[TASK GOAL]
According to the blog post on Chick-fil-A's supporters, what food and drink did Glenn T. Stanton tell Baptist Press he would have to stop by for more often?

+++ DOCUMENT SEGMENT

« Go back a post || Return to G-A-Y homepage || Haul tail to next post »
07/20/2012
Chick-fil-A's new booster: Man who says gays are 'particularly evil lie of Satan'
First it was Bryan Fischer, who used words like "sulfurous fires of hell" (and even worse) to defend the fast food franchise. Now we get Glenn Stanton, the Focus on the Family senior official who is known for saying this….
"…homosexuality does more than fail. It's a particularly evil lie of Satan because he knows that it overthrows the very image of the Trinitarian God in creation, revealed in the union of male and female.
This is why this issue has become such a flashpoint. It will become even more contentious because nothing else challenges this image of the Triune God so profoundly and thoroughly as homosexuality. It's not what we were made for."
-Focus on the Family's Glenn Stanton, quips from the "marriage and relationship" section of FOTF's website.
…stepping in to support the company:
After watching the uproar, Focus on the Family's Glenn T. Stanton, who often debates the issue of gay marriage and takes the traditional side, told Baptist Press, "I'm gonna have to stop by there for spicy chicken sandwiches and a milkshake more often."
"We hear almost monthly of new major companies announcing their support for the gay community, regardless of what most of their customers want," Stanton said. "And here we have the CEO of a clearly on-the-record traditional values company simply saying he supports the traditional family and how tampering with it is contrary to God's will. And the split-second reaction from these activists is to slander him and his company in the press and blogosphere. It just takes one company taking an alternative position to make the gay activists and liberal press hit the ceiling. But that's where we are today."
Stanton said the message by some opponents of Chick-fil-A apparently is, "Speak up for the natural, traditional family and we will come after you."
"If you don't believe this," Stanton said, "just watch how Chick-fil-A will be treated in the coming months. They [Chick-fil-A's critics] are the new close-minded fundamentalists."
Chick-fil-A, in nat'l media storm, swims against cultural tide [BP News]
Here's the thing: I get defiance. I do defiance. I'm a scrappy little booger who will stare down most any fight, even when practicality might tell me reconsider. Which is to say, I totally get why people like Fischer and Stanton want to go to the press and send a tough guy message in support of their treasured pickled-bun purveyor.
But in this case, Chick-fil-A's burden is to back away from animus. All involved will deny that, both in terms of the political supporter like Fischer or Stanton, as well in the company press releases, which will surely remain measured (if not deceptive). But I guarantee you that in certain corporate board rooms where the word chicken is deliberately misspelled, there is much conversation going on about how to walk back some of the most unbelievably offensive words that one could use to denigrate gay customers. To wit:
DAN CATHY: (1:05)"…I think we are inviting God's judgment on our nation when we shake our fist at Him and say 'we know better than you as to what constitutes a marriage' and I pray God's mercy on our generation that has such a prideful, arrogant attitude to think that we have the audacity to define what marriage is about"

++++++
+++ DATA PROVIDED

Estimates, from a fitted model

For each compound: ML-estimated bulk modulus B [gigapascals]; ML-estimated shear modulus [GPa]; ML-estimated Debye temperature [K]; ML-estimated formation enthalpy [eV/atom]
Ti3MnCN, 201, 121, 595, -1.0
AlSnFe2 (P63/mmc), 125, 72, 408, -0.13
LaPd3P (Pm-3m), 115, 38.4, 225, -1.0
HFeS2, 39.6, 16.3, 281, -0.41
GeS0.01Se0.99 (Fm-3m), 52, 33.4, 262, -0.27
Zn0.97Be0.03Te, 51, 24.1, 228, -0.59
RbCuF3 (P6522), 45.6, 25.0, 296, -2.4
CeP2Pt2, 134, 61, 260, -1.1
Mn(ClO3)2, 15.0, 10.5, 242, -0.40
CrFeCu0.06Ni0.94, 161, 75, 452, 0.00
RbSrHgF5, 45.8, 15.3, 209, -2.9
Fe0.81Ni0.19, 141, 66, 416, 0.00
CeTl6Se5O20, 36.9, 14.6, 200, -1.2
ZrI, 40.2, 21.7, 194, -0.9
Mg(NF3)2I2, 12.3, 7.2, 169, -1.3
VCoO4, 85, 58, 515, -1.9
Pr0.7H0.3, 39.5, 19.5, 196, -0.37
K2Sr(CO3)2 (R-3m), 41.1, 18.9, 328, -2.2
BaF3Na, 55, 30.8, 352, -3.7
Ca4In6O13, 147, 62, 437, -2.4
Y3Zr2Cl17, 14.2, 8.7, 191, -2.3
Nb2AlB, 182, 122, 550, -0.58
Cu0.1Mg0.9CO3, 107, 58, 648, -2.2
Tb4Mg3O10, 155, 80, 473, -3.5
YbBi(AsO4)2 (I-4m2), 108, 48.0, 364, -2.1
BaReF9, 24.7, 13.5, 212, -2.7
Dy2BaAl2O7, 162, 96, 515, -3.7
NdRh3Si, 154, 58, 307, -0.9
Fe2.9Cu0.1Si, 168, 80, 479, -0.22
NaAg3(RhO3)2, 110, 28.3, 263, -0.74
Cs9BeV3Se13, 15.9, 6.8, 129, -1.2
CsV2HO6, 27.1, 14.4, 261, -2.2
crystal & theory & remark & modulus of elasticity [GPa] \\
\hline
amorphous Hf45La28Y22Al5 oxide & ML-r²SCAN+rVV10 & a learned potential made the glass & 114 \\
non-crystalline Hf–Ta–Al–Sr–O (10.6 at.% Hf, 9.9 at.% Ta, 7.4 at.% Al, 7.4 at.% Sr and 64.6 at.% O) & ML-r²SCAN+rVV10 & a learned potential made the glass & 101 \\
non-crystalline Si–Sr–Mg–Al–O–N (20.1 at.% Si, 10.7 at.% Sr, 7.1 at.% Mg, 6.7 at.% Al, 29.9 at.% O and 25.5 at.% N) & ML-r²SCAN+rVV10 & a learned potential made the glass & 114 \\
non-crystalline InTeS (atomic ratio In:Te:S = 11:65:24) & ML-r²SCAN+rVV10 & a learned potential made the glass & 21.7 \\
amorphous Ni25N64C7H4 at 2.951 g/cm³ & ML-r²SCAN+rVV10 & a learned potential made the glass & 274 \\
amorphous W58Cu37Hf5 & ML-r2SCAN & a learned potential made the glass; the modulus is about 15% above a fully relaxed glass's & 165 \\
a-LaTaInSi (atomic ratio La:Ta:In:Si = 37:19:11:33) & ML-r²SCAN+rVV10 & a learned potential made the glass & 70 \\
non-crystalline Ta–Al–Lu–Hf–O (14.4 at.% Ta, 9.7 at.% Al, 5.7 at.% Lu, 3.7 at.% Hf and 66.5 at.% O) & ML-r²SCAN+rVV10 & a learned potential made the glass & 114 \\
amorphous Y73Sr11B16 & ML-r2SCAN & a learned potential made the glass; the modulus is about 15% above a fully relaxed glass's & 35.0 \\
non-crystalline SnGeSi (atomic ratio Sn:Ge:Si = 11:28:61) & ML-r²SCAN+rVV10 & a learned potential made the glass & 90 \\
non-crystalline Si–B–O–N (21.2 at.% Si, 17.3 at.% B, 48 at.% O and 13.5 at.% N) & ML-r²SCAN+rVV10 & a learned potential made the glass & 67 \\
non-crystalline La–Al–Hf–O–N (25.3 at.% La, 13.7 at.% Al, 3.9 at.% Hf, 38.8 at.% O and 18.3 at.% N) & ML-r²SCAN+rVV10 & a learned potential made the glass & 92 \\
amorphous Ni79Si21 oxide & ML-r²SCAN+rVV10 & a learned potential made the glass & 96 \\
amorphous Ti77Sc19Sr4 oxide & ML-r²SCAN+rVV10 & a learned potential made the glass & 122 \\
non-crystalline SnGeSi (atomic ratio Sn:Ge:Si = 40:47:13) & ML-r²SCAN+rVV10 & a learned potential made the glass & 67 \\
amorphous P47In25Si21Zr7 oxide & ML-r²SCAN+rVV10 & a learned potential made the glass & 62 \\
non-crystalline SiAsTe (atomic ratio Si:As:Te = 13:20:67) & ML-r²SCAN+rVV10 & a learned potential made the glass & 18.1 \\
amorphous Zr44Cu51Y5 & ML-r2SCAN & a learned potential made the glass; the modulus is about 15% above a fully relaxed glass's & 74 \\
non-crystalline Ge–Nb–O (25.8 at.% Ge, 6.5 at.% Nb and 67.7 at.% O) & ML-r²SCAN+rVV10 & a learned potential made the glass & 46.3 \\
non-crystalline B–W–O–N (22 at.% B, 13.5 at.% W, 46.4 at.% O and 18.1 at.% N) & ML-r²SCAN+rVV10 & a learned potential made the glass & 64 \\
non-crystalline Ta–P–Si–O (12.2 at.% Ta, 8.9 at.% P, 8.6 at.% Si and 70.2 at.% O) & ML-r²SCAN+rVV10 & a learned potential made the glass & 69 \\
non-crystalline Hf–P–O (31.4 at.% Hf, 1.7 at.% P and 66.9 at.% O) & ML-r²SCAN+rVV10 & a learned potential made the glass & 144 \\
non-crystalline GaSeS (atomic ratio Ga:Se:S = 42:31:27) & ML-r²SCAN+rVV10 & a learned potential made the glass & 41.3 \\
amorphous Si54W43Al3 oxynitride with 15% N & ML-r²SCAN+rVV10 & a learned potential made the glass & 64 \\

++++++

[SOLUTION]
Spicy chicken sandwiches and a milkshake.